**ASSIGNMENT**
Using the string "order" as the key, pull each matching line out of the records below.

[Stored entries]
■ ■ ■ ■ ■

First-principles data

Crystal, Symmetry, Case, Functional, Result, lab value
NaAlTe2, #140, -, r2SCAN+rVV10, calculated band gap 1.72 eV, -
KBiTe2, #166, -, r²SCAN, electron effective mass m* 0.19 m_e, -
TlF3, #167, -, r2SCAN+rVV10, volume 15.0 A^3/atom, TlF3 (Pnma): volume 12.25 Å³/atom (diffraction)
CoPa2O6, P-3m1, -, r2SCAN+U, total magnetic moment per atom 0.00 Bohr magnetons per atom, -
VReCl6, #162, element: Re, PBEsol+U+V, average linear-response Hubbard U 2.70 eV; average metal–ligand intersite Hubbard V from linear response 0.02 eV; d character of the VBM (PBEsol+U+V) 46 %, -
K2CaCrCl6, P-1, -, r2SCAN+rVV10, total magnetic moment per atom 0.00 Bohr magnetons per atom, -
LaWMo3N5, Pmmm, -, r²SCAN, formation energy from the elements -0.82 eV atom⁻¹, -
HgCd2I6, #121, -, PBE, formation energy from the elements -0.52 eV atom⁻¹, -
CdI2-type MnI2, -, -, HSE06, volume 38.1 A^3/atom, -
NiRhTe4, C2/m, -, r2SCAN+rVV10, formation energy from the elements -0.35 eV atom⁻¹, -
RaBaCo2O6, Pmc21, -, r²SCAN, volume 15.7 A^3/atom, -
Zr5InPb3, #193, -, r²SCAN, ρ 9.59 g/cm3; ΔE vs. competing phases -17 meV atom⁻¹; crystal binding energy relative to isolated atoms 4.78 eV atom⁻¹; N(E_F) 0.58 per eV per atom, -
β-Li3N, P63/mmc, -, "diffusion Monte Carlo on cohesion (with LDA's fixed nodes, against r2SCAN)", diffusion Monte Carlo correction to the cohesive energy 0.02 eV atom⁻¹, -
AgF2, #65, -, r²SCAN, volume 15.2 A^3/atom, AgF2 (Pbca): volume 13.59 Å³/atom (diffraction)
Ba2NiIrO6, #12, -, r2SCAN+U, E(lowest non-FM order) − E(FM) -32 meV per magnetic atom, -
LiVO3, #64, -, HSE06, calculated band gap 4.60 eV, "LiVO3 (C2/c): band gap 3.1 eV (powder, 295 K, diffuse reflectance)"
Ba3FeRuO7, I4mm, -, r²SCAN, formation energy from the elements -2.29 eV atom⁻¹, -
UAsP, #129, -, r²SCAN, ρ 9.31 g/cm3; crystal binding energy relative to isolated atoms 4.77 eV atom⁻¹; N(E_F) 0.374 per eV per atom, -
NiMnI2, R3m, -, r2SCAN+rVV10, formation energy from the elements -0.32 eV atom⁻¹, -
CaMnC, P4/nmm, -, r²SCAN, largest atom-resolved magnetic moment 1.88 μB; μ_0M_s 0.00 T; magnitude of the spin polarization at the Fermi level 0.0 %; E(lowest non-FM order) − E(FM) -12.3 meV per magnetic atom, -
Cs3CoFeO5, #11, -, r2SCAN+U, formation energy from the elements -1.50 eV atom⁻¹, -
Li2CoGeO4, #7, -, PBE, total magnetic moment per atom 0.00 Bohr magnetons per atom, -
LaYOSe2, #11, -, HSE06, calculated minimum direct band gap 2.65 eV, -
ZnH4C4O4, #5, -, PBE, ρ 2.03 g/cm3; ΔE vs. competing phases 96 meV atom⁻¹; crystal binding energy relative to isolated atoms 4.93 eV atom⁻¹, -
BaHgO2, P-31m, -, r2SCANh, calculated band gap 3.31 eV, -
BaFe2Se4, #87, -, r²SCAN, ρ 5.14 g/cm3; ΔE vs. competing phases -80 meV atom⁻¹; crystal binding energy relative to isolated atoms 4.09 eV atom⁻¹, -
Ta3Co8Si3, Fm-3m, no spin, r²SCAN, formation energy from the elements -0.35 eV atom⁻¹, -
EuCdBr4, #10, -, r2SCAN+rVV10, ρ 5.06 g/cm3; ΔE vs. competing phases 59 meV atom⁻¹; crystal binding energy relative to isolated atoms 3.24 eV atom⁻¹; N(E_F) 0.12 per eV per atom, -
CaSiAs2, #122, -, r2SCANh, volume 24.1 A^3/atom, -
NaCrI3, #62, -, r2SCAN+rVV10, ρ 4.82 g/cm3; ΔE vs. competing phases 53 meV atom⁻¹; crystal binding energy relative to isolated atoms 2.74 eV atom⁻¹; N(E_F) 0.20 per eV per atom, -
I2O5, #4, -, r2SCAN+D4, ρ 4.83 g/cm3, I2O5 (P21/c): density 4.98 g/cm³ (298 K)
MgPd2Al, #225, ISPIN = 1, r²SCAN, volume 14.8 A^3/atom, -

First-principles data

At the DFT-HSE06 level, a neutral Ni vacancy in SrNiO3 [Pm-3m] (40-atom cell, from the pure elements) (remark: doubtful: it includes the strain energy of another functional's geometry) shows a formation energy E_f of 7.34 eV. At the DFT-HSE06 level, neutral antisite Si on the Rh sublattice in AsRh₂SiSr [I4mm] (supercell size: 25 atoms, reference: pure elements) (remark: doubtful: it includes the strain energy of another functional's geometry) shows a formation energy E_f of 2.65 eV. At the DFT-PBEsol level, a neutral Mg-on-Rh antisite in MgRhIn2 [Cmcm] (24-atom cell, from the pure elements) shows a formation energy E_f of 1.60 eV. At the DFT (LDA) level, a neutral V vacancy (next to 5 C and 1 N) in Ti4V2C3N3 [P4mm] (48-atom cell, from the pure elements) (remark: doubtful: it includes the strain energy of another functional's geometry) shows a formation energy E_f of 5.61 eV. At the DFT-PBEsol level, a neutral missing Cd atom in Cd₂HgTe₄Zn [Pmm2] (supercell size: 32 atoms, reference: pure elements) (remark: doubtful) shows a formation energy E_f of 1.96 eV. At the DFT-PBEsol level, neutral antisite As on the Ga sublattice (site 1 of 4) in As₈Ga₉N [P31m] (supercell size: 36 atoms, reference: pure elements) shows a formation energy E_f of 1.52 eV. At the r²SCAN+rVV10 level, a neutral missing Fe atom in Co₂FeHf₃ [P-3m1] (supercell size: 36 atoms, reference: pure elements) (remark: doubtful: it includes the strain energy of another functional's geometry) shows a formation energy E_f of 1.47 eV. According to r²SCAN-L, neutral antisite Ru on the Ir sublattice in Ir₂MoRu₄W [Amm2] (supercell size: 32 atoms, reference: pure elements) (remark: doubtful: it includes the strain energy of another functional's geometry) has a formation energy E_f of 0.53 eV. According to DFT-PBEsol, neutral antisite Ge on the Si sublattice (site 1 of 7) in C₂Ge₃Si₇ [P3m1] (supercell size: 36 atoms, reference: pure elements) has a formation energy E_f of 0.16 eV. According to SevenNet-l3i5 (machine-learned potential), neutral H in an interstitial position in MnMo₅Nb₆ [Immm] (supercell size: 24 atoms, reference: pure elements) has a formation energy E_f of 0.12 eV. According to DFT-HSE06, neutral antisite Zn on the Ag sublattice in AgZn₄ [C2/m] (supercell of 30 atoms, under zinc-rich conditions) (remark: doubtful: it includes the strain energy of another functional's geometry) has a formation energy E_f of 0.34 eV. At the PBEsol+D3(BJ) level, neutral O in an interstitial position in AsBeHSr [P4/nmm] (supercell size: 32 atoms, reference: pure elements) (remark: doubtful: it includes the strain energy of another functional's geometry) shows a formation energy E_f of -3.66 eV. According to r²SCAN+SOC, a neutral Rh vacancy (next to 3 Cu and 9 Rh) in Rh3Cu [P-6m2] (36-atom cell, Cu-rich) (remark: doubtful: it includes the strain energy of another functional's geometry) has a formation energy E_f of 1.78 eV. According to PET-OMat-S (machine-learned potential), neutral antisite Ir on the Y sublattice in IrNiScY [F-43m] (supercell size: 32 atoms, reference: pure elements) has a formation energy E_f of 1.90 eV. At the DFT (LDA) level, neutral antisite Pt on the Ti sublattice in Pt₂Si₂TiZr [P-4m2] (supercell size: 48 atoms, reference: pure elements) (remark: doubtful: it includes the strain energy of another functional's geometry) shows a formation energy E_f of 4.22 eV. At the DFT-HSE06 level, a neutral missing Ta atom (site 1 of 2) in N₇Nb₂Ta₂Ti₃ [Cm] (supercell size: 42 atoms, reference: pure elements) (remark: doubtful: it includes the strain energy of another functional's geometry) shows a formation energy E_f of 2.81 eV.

■ ■ ■ ■ ■

**TASK RESPONSE**
Ba2NiIrO6, #12, -, r2SCAN+U, E(lowest non-FM order) − E(FM) -32 meV per magnetic atom, -
CaMnC, P4/nmm, -, r²SCAN, largest atom-resolved magnetic moment 1.88 μB; μ_0M_s 0.00 T; magnitude of the spin polarization at the Fermi level 0.0 %; E(lowest non-FM order) − E(FM) -12.3 meV per magnetic atom, -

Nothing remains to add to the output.